▶ [Required action]: In the text on the programmable isolated AC power supply, what power is the 220V isolation transformer capable of?

▶ [Selected extract]:
-*-*-

DIY Programmable Isolated AC Power Supply

By | May 9, 2013

This is my latest contraption. I made an AC power supply that can be controlled by the Yats test automatization software or any other tool that can send commands via a serial port. It provides 4 mains sockets that are controlled either through RS232 or manually using buttons. There is one isolated 220V and one 110V socket on the front panel. On the back panel, there is one isolated 220V socket and one non-isolated 220V socket. The 110V transformer is rated for 100W. The 220V isolation transformer is capable of 50W, which is shared between the two sockets. Most of the components are available on E-Bay.

I planned to include a panel ammeter as well but I overestimated the space in the enclosure and had to give it up. To sum up, this PSU is an awesome tool because it

  • can be fully controlled from a PC running automated tests
  • provides isolated voltage, lowering the risk of electric shock or equipment damage during measurements, servicing etc.
  • has separate fuses for the transformers
  • one of the outputs should be able to handle a reasonable current, probably 10A. I should measure the temperature of the heatsink first
  • is completely silent – only solid state relays (SSR) are used. I have previously used mechanical relays in automatic testing, but they are pain to live with

I used an Atmega 168V board. The older version of the Arduino IDE installed on my PC seems not to support this MCU but after some tweaking programming the chip became possible. The MCU is more than adequate for the COM port control application, but its flash and RAM resources were too low to support a W5100 Ethernet module. In the future I should replace the chip with pin-to-pin compatible Atmega 328 and implement control via Ethernet.

-*-*-

▶ [Source information]:
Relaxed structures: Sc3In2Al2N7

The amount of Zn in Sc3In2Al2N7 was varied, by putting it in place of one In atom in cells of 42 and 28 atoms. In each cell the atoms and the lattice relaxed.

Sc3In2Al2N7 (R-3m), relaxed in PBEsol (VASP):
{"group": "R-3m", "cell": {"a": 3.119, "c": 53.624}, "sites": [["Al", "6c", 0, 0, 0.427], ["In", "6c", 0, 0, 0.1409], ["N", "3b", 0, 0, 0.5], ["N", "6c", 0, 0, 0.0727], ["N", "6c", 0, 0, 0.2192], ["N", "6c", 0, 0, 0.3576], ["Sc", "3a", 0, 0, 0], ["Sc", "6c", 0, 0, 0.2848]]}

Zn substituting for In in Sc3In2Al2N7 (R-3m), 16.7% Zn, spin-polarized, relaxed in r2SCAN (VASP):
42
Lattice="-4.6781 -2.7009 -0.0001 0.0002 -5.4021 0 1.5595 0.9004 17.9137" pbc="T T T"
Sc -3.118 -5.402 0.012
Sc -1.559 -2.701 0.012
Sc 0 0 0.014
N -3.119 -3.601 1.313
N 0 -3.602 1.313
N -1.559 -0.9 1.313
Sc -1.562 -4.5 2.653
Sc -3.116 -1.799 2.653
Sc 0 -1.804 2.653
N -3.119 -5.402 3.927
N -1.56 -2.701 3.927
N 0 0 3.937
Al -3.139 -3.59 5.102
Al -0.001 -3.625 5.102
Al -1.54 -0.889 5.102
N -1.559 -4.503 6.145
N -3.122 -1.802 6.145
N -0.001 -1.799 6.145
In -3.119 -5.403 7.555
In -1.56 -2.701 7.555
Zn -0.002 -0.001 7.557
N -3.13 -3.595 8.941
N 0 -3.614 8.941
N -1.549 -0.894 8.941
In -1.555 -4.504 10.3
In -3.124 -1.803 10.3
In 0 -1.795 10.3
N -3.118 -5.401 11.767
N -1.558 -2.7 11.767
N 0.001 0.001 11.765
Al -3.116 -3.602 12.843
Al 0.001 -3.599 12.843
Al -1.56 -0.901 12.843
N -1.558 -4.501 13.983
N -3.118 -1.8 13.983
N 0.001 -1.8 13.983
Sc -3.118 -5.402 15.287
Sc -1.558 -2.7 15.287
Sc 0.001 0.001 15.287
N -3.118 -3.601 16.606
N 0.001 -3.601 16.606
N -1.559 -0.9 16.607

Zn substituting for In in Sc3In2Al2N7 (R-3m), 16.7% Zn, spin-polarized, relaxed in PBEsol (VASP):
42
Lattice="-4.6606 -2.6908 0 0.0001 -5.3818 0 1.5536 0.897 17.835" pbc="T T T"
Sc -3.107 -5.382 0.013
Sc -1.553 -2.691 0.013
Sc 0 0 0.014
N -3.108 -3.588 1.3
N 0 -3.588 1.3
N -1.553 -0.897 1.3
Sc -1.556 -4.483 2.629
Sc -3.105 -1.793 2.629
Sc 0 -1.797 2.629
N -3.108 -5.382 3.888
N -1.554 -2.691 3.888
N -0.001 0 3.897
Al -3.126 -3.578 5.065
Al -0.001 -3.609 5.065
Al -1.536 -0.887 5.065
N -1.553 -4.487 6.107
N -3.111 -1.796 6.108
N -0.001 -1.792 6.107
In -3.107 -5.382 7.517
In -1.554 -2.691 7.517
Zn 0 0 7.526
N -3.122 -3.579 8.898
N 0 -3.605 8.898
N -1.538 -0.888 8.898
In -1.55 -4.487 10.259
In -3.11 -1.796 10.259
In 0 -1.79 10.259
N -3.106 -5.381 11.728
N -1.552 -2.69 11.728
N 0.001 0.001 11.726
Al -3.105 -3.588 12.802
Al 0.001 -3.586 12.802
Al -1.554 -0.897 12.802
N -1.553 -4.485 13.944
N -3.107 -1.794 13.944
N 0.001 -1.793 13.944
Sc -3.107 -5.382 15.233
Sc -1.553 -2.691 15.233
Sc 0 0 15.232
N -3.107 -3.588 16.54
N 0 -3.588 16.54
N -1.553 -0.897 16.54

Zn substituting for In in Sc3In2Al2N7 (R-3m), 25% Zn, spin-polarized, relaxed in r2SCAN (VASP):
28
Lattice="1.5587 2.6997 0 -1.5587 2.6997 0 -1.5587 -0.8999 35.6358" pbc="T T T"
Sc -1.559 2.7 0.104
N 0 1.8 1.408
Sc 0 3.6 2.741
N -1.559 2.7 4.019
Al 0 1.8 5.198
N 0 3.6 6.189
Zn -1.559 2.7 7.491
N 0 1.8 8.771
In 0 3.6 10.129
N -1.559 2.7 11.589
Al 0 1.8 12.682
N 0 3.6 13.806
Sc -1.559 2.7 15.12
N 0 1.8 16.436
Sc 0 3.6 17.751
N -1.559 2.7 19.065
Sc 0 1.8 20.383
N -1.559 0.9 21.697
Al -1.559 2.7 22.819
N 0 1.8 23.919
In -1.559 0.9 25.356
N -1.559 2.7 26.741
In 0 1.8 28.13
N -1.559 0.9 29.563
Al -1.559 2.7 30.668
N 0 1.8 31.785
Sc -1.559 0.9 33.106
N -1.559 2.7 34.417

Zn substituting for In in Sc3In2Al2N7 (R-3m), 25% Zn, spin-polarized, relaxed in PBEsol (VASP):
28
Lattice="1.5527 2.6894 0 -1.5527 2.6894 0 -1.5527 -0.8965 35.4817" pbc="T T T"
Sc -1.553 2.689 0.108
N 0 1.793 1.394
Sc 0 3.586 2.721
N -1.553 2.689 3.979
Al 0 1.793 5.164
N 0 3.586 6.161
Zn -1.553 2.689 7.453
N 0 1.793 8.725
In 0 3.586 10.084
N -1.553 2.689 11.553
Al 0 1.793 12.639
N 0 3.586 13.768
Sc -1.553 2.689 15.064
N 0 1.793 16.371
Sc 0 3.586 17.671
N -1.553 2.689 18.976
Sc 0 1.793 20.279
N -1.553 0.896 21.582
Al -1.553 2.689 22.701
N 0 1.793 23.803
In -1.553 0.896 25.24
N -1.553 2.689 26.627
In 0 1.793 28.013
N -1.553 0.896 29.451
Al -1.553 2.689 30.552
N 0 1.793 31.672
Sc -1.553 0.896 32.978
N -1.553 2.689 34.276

-*-*-

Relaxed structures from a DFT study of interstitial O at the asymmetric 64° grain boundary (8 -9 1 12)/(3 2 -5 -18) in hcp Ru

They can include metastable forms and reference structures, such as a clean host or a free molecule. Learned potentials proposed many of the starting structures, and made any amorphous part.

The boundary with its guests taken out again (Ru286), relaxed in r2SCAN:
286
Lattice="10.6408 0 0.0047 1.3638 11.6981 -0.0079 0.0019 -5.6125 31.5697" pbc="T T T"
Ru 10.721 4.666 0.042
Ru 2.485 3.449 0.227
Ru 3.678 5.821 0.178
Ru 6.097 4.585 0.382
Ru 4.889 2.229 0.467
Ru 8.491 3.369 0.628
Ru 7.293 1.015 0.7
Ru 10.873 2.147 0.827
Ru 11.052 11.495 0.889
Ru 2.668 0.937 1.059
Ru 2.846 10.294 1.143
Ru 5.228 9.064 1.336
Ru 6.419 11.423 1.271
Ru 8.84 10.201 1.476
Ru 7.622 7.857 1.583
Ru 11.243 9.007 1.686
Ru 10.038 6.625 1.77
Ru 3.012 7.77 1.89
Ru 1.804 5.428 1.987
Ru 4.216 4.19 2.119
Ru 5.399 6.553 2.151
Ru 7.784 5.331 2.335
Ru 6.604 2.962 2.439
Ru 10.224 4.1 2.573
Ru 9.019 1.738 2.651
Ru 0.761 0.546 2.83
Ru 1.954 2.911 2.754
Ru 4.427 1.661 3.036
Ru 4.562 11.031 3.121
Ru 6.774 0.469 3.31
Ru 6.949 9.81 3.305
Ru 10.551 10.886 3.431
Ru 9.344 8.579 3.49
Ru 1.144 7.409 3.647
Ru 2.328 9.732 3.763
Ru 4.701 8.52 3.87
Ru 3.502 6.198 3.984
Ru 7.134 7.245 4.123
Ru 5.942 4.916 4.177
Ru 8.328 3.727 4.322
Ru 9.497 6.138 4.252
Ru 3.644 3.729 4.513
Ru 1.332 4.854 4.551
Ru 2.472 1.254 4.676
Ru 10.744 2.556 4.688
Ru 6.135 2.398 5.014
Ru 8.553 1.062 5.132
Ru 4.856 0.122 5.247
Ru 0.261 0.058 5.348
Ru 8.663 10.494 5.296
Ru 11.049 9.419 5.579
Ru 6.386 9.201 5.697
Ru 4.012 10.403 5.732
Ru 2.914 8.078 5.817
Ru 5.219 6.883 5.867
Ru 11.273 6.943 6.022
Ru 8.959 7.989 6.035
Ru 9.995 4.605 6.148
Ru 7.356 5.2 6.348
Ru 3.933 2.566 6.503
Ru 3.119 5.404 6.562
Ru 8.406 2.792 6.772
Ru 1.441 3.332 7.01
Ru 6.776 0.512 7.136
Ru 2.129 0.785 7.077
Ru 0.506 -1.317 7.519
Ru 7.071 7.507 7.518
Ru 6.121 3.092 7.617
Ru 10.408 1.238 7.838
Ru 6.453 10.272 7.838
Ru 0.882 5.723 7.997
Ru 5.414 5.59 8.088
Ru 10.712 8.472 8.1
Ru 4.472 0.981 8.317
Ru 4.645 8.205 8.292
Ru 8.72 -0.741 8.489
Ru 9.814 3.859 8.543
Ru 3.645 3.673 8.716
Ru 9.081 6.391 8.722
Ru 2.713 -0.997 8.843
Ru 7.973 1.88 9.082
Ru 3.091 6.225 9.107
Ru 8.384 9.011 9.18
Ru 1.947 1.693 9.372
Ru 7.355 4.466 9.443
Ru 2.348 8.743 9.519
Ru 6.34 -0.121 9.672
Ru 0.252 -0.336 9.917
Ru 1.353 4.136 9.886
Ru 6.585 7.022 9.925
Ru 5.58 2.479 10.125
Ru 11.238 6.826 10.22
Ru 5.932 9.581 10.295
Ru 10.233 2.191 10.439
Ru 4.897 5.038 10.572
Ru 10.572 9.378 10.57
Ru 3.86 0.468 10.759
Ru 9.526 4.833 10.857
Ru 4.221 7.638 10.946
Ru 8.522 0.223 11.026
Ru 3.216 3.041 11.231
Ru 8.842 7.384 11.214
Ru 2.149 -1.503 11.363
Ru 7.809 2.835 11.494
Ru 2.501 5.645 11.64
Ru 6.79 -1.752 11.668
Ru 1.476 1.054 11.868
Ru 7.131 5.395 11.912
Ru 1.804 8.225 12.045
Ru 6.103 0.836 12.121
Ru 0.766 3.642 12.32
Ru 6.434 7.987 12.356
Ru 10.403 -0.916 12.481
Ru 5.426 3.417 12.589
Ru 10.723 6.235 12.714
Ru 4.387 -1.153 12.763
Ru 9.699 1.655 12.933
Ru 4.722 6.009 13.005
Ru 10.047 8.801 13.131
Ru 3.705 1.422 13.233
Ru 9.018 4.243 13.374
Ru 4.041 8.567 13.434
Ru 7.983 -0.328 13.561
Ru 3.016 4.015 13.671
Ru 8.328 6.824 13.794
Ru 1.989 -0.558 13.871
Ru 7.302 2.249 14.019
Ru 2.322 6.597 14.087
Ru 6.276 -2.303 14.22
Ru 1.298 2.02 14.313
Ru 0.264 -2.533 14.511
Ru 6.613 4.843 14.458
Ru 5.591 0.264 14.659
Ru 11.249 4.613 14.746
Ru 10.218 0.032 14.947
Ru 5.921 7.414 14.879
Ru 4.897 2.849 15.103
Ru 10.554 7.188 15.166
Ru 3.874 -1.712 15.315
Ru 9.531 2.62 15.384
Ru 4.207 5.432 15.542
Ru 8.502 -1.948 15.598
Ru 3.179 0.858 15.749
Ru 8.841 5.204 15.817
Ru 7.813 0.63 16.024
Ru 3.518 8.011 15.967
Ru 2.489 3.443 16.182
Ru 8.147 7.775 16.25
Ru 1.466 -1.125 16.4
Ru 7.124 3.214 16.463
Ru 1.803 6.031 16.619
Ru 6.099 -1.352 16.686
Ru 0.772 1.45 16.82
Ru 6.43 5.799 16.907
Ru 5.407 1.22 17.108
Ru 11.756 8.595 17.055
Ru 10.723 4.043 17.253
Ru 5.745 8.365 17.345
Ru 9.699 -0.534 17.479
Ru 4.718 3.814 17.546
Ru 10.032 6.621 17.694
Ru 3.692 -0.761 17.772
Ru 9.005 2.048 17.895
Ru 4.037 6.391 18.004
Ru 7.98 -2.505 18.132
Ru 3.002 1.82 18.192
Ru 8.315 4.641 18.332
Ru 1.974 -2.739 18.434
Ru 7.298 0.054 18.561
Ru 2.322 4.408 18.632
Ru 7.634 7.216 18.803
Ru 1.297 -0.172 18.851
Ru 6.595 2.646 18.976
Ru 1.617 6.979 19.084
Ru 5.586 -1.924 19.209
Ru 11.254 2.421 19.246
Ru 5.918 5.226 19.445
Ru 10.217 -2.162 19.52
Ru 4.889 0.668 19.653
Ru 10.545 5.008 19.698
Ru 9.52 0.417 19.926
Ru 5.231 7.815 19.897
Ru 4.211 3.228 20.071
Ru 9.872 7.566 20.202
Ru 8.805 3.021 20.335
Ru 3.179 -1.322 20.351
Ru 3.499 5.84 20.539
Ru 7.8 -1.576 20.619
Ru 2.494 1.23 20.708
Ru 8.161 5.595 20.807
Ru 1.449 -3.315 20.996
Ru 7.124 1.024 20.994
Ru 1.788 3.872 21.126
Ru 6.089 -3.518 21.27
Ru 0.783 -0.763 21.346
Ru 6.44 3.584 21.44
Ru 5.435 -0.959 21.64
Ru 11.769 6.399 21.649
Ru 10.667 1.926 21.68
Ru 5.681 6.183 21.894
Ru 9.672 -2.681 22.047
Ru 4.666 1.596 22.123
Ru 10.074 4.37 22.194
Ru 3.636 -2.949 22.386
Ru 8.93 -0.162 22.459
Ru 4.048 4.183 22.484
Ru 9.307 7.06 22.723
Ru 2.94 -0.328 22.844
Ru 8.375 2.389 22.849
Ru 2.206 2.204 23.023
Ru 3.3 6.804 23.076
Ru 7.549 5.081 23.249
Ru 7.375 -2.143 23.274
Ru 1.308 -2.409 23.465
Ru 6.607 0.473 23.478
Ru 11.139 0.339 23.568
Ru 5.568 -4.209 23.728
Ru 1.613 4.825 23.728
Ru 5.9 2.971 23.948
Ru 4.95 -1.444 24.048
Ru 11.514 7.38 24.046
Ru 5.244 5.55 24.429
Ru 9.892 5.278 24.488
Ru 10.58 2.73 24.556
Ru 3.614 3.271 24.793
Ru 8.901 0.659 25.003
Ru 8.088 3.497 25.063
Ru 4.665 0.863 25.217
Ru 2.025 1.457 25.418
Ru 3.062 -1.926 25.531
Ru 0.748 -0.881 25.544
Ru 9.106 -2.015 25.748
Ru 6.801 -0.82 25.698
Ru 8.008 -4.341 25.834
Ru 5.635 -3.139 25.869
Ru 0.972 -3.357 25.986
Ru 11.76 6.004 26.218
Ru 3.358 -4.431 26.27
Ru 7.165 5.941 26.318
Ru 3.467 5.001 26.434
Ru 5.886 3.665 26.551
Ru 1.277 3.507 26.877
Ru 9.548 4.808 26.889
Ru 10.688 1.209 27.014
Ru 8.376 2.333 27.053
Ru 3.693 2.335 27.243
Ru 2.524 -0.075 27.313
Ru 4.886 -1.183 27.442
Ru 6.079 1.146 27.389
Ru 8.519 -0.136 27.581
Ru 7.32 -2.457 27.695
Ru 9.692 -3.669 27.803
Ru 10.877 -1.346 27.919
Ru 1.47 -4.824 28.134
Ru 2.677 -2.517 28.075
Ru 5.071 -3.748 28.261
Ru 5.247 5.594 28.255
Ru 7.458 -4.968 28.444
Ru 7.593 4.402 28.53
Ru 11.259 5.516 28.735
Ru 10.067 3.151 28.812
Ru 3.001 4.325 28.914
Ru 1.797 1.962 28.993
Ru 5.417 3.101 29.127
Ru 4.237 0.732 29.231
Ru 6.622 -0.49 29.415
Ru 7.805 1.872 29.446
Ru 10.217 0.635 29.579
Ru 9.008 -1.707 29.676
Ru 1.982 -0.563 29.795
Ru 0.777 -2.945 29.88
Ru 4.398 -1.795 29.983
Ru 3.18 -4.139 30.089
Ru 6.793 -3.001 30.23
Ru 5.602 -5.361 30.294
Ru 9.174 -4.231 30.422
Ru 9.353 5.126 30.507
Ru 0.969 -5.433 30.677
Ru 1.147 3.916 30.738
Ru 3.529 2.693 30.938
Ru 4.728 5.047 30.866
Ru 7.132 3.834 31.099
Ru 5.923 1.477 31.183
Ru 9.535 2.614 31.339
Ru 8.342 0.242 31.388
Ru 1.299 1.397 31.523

-*-*-

▶ [Exercise solution]: 50W, shared between the two sockets.